Control services encapsulate processes through which content flows and comprise the following:
Workflow—Structured process that include a sequence of connected steps, often involving human interactions through allocation of tasks
Records—File plans, record types, retention and archival policies, disposition, and reporting, all certified to the DOD 5015.2 standard
Change Set—Working area for making safe content modifications
Preview—Viewing of content as it should be before publishing
Deployment: Publishing of content from one environment to another
Collaboration services integrate the production and publishing of content into social networks:
Social Graph—Represents people and their relationship to each other, either directly or indirectly through groups or teams
Activities—Continuous personalized feed of activities performed by others in the social graph or by Alfresco
Wiki—Easy creation and editing of interlinked Web pages
Blog—Log of regularly maintained entries of commentary, events, and other material, such as documents and videos
Discussions—Threaded conversations
Alfresco continues to add services in each product release. Of course, there will always be requirements that are not fulfilled by the out-of-the-box services. Due to the modularity and available embedded API of the Alfresco Content Application Server, you can always deploy your own custom services.
To assist the adoption and ease of use of Alfresco, the Alfresco Content Application Server supports many folder- and document-based protocols. This allows you to access and manage content held within the content repository using client tools you may already be familiar with. In fact, some users may not even know they are using Alfresco, although the content they produce or consume has been through a process managed by Alfresco.
All the protocol bindings expose folders and documents held in the Alfresco content repository. This means a client tool accessing the repository using the protocol can navigate through folders, examine properties, and read content. Most protocols also permit updates, allowing a client tool to modify the folder structure, create and update documents, and write content. Some protocols go even further and allow interaction with capabilities such as version histories, search, and tasks.

* **INSTRUCTIONS TO FOLLOW**
According to the text on Alfresco's services and protocols, to which standard are the features listed under "Records" certified?

* **SUPPLIED DATA**
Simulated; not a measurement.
{"formula": "Sr2TiO4", "space_group": "I4/mmm", "property": "relaxed structure and ground state", "method": {"name": "r²SCAN+D3", "program": "dft", "in_general": "The crystal is relaxed with density functional theory in a plane-wave PAW code, using r²SCAN+D3, with spin. That is r²SCAN, a meta-GGA functional, with the D3(BJ) correction for dispersion forces. DFT starts from a learned potential's guess (PET-MAD or PET-OMat) where that lies near the starting structure, and from the starting structure too where the guess goes far. A few collinear magnetic orders are tried wherever a moment survives, and the relaxation keeps the starting symmetry unless such an order lowers it. All this is at 0 K, for perfectly ordered crystals, without zero-point energy, spin–orbit coupling or a Hubbard U. D3 adds an attraction between pairs of atoms, whose strength goes by their elements and their numbers of neighbours. It is used with Becke–Johnson damping and without its three-body term. D4 has one, but its pair terms differ too, since they depend on charges and have other fitted numbers. In the binding between layers, chains or molecules, that difference outweighed the triples in about half of 38 crystals that we compared. For some elements the pairs' strength can change abruptly with the number of neighbours, which put steps of up to 75 meV per atom in the energies of their measured crystals as we scaled the cells. Such steps turned up with Cr, Mn, Fe, Co, Ni, Ge, Mo, Tc, Ru, Pd, In, Sn, W, Re, Tl and Pb, though seldom with some of them."}, "values": {"volume_Å3_per_atom": 13.45, "density_g_per_cm3": 5.06, "formation_energy_eV_per_atom": -3.399, "band_gap_eV": 2.45, "least_direct_gap_eV": 2.6, "magnetic_order": "none"}, "structure": {"cell": {"a": 3.875, "c": 12.542}, "sites": [["Sr", "4e", 0, 0, 0.3545], ["Ti", "2a", 0, 0, 0], ["O", "4c", 0, 0.5, 0], ["O", "4e", 0, 0, 0.1582]], "relaxed_in": "r²SCAN+D3", "starting_structure": "a measured one from the Crystallography Open Database", "before_relaxation": {"space_group": "I4/mmm", "cell": {"a": 3.884, "c": 12.6}, "sites": [["Sr", "4e", 0, 0, 0.355], ["Ti", "2a", 0, 0, 0], ["O", "4c", 0, 0.5, 0], ["O", "4e", 0, 0, 0.152]]}}, "measured": ["Measured at an unlisted temperature: a = 3.884 Å and c = 12.600 Å (Miwa et al., Journal of the European Ceramic Society, 2007; COD 1517788). The relaxed volume is 0.9% smaller. In the measured cell, the relaxed fractional coordinates put every atom within 0.08 Å of its measured place."], "notes_on_the_results": {"notes": ["Relaxed Sr₂TiO₄: space group I4/mmm, 7 atoms in the primitive cell, 13.45 Å³ per atom, 5.06 g/cm³", "Neighbours: Sr has 9 O (1 at 2.46, 4 at 2.66 and 4 at 2.74 Å). Ti has 6 O (4 at 1.94 and 2 at 1.98 Å) [TiO₆ octahedron]. O1 has 2 Ti at 1.94 Å (180° apart) and 4 Sr at 2.66 Å. O2 has 1 Ti at 1.98 Å and 5 Sr (1 at 2.46 and 4 at 2.74 Å). The shortest Sr–Ti distance is 3.29 Å, Sr–Sr 3.65 Å and Ti–Ti 3.87 Å.", "Formation energy: −3.399 eV per atom, from fcc Sr (space group Fm-3m, ferromagnetic in r²SCAN+D3, unlike the real metal; the moments lower it by about 8 meV per atom), ω-Ti (space group P6/mmm; r²SCAN+D3 puts this form 22 meV per atom lower than hcp Ti) and O₂ molecules.", "Magnetism: no moments survive from a start with parallel spins.", "Band gap (r²SCAN+D3): 2.45 eV, indirect, from the zone-boundary point k = (0.5, 0.5, 0) to Γ. The least direct gap is 2.60 eV, at Γ. Here k is in the reciprocal axes of the conventional cell."]}, "run_times": {"this_calculation": ["r²SCAN+D3 single point, 2 runs (7 atoms): 3 s (400 k-points) and 7 s (100 k-points, spin-polarised) on 4 vCPUs.", "r²SCAN+D3 relaxation (7 atoms, 100 k-points, 7 steps): 34 s on 4 vCPUs (Intel Xeon).", "r²SCAN+D3 single point with band energies, 2 runs (7 atoms, 100 k-points): 2 s (bands at 7 k-points) and 9 s (bands at 65 k-points) on 4 vCPUs (Intel Xeon).", "s-dftd3, D3 dispersion energies at several volumes (7 atoms): 1 s on 4 vCPUs (AMD EPYC).", "Together these used 3.7 vCPU-minutes."]}}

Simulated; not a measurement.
{"formula": "Mg8Zn3Ga2", "space_group": "Cmmm", "property": "relaxed structure and formation energy", "method": {"name": "r²SCAN", "program": "dft", "known_error": "On alloys and other crystals with few anions or none in our tests, it missed measured formation enthalpies by 0.05 eV per atom and volumes by 1.5% on average. Its competing phases and elements may have used any of our builds. Put on one zero, their energies agreed within 0.13 meV per atom in nine of ten, but about one magnetic run in fifty ended in another state."}, "notes": ["A learned potential took the relaxation's first steps, and DFT finished it. No distortion of lower symmetry was looked for, except any that an order of spins or orbitals brings, so the crystal may be unstable against one.", "The hull is built from a list of measured and predicted phases of these elements, in the same method. Most of those were relaxed by a learned potential and then loosely by DFT, which in a few left the potential's cell as it was.", "The states at the Fermi level are averaged over about 0.1 eV.", "A label such as Mg1 counts that element's sites, in the structure's order.", "The formation energy is relative to hcp Mg, hcp Zn and α-Ga.", "Our list of phases has no other structure of this formula, so none was compared."], "structure": {"cell": {"a": 9.034, "b": 13.281, "c": 4.482}, "sites": [["Mg", "4i", 0, 0.1192, 0], ["Mg", "4i", 0, 0.3597, 0], ["Mg", "8q", 0.2485, 0.3694, 0.5], ["Zn", "2c", 0.5, 0, 0.5], ["Zn", "4g", 0.2674, 0, 0], ["Ga", "4j", 0, 0.242, 0.5]], "relaxed_in": "r²SCAN", "before_relaxation": {"source": "a calculated one from the Alexandria database", "space_group": "Cmmm", "cell": {"a": 9.067, "b": 13.521, "c": 4.502}, "sites": [["Mg", "4i", 0, 0.118, 0], ["Mg", "4i", 0, 0.3586, 0], ["Mg", "8q", 0.2488, 0.3705, 0.5], ["Zn", "2c", 0.5, 0, 0.5], ["Zn", "4g", 0.2686, 0, 0], ["Ga", "4j", 0, 0.2418, 0.5]]}}, "values": {"formation_energy_eV_per_atom": -0.056, "energy_above_hull_meV_per_atom": 78, "cohesive_energy_eV_per_atom": 1.89, "band_gap_eV": 0.0, "states_at_fermi_level_per_eV_per_atom": 0.35, "unenhanced_sommerfeld_coefficient_mJ_per_K2_per_mol_of_atoms": 0.82, "density_g_per_cm3": 3.27, "volume_Å3_per_atom": 20.68, "magnetic_order": "none", "dimensions_of_bonding": 3, "is_polar": false, "nearest_neighbours_Å": {"Mg–Ga": 2.71, "Mg–Zn": 2.81}, "neighbours": {"Mg1": "2 Ga at 2.77 Å, 2 Zn at 2.89 Å and 6 Mg (1 at 3.17 and 5 at 3.19 Å)", "Mg2": "2 Ga at 2.73 Å, 4 Zn (2 at 2.81 and 2 at 2.91 Å) and 5 Mg (4 at 3.17 and 1 at 3.19 Å)", "Mg3": "2 Ga at 2.71 and 2.81 Å, 3 Zn at 2.84 Å and 6 Mg (3 at 3.17, 2 at 3.19 and 1 at 3.47 Å)", "Zn1": "8 Mg (4 at 2.84 and 4 at 2.91 Å) and 4 Zn at 3.07 Å", "Zn2": "8 Mg (2 at 2.81, 4 at 2.84 and 2 at 2.89 Å) and 2 Zn at 3.07 Å", "Ga": "8 Mg at 2.71 to 2.81 Å [cube]"}, "shortest_distances_of_other_pairs_Å": {"Zn–Ga": 3.43}, "lowest_mixture_of_other_formulas": [{"formula": "Mg5Ga2", "space_group": "Ibam", "share_of_atoms": 0.538, "formation_energy_eV_per_atom": -0.142, "structure_is_from": "the Materials Project"}, {"formula": "MgZn2", "space_group": "P6_3/mmc", "share_of_atoms": 0.346, "formation_energy_eV_per_atom": -0.165, "structure_is_from": "the Materials Project"}, {"formula": "Mg", "share_of_atoms": 0.115}], "energy_above_that_mixture_meV_per_atom": 78}, "notes_on_the_results": {"notes": ["No moments survive from a start with parallel spins."]}, "run_times": {"relaxation_and_ground_state": ["The learned potential PET-MAD, first guess at the structure, which DFT may not use (13 atoms): 10 s on 4 vCPUs (Intel Xeon).", "r²SCAN single point, 3 runs (13 atoms): from 13 s (120 k-points, light settings) to 21 s (120 k-points, spin-polarised, light settings) on 4 vCPUs (AMD EPYC), summing to 50 s.", "r²SCAN single point (13 atoms, 336 k-points): 9 s on 16 vCPUs (AMD EPYC).", "r²SCAN relaxation, 2 runs (13 atoms): 11 s (144 k-points, 6 steps) and 19 s (336 k-points, 5 steps) on 16 vCPUs (AMD EPYC).", "r²SCAN single point with band energies (13 atoms, 180 k-points, bands at 139 k-points): 11 s on 16 vCPUs (AMD EPYC).", "Together these used 17 vCPU-minutes."]}}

* **RESPONSE AREA**
The DOD 5015.2 standard.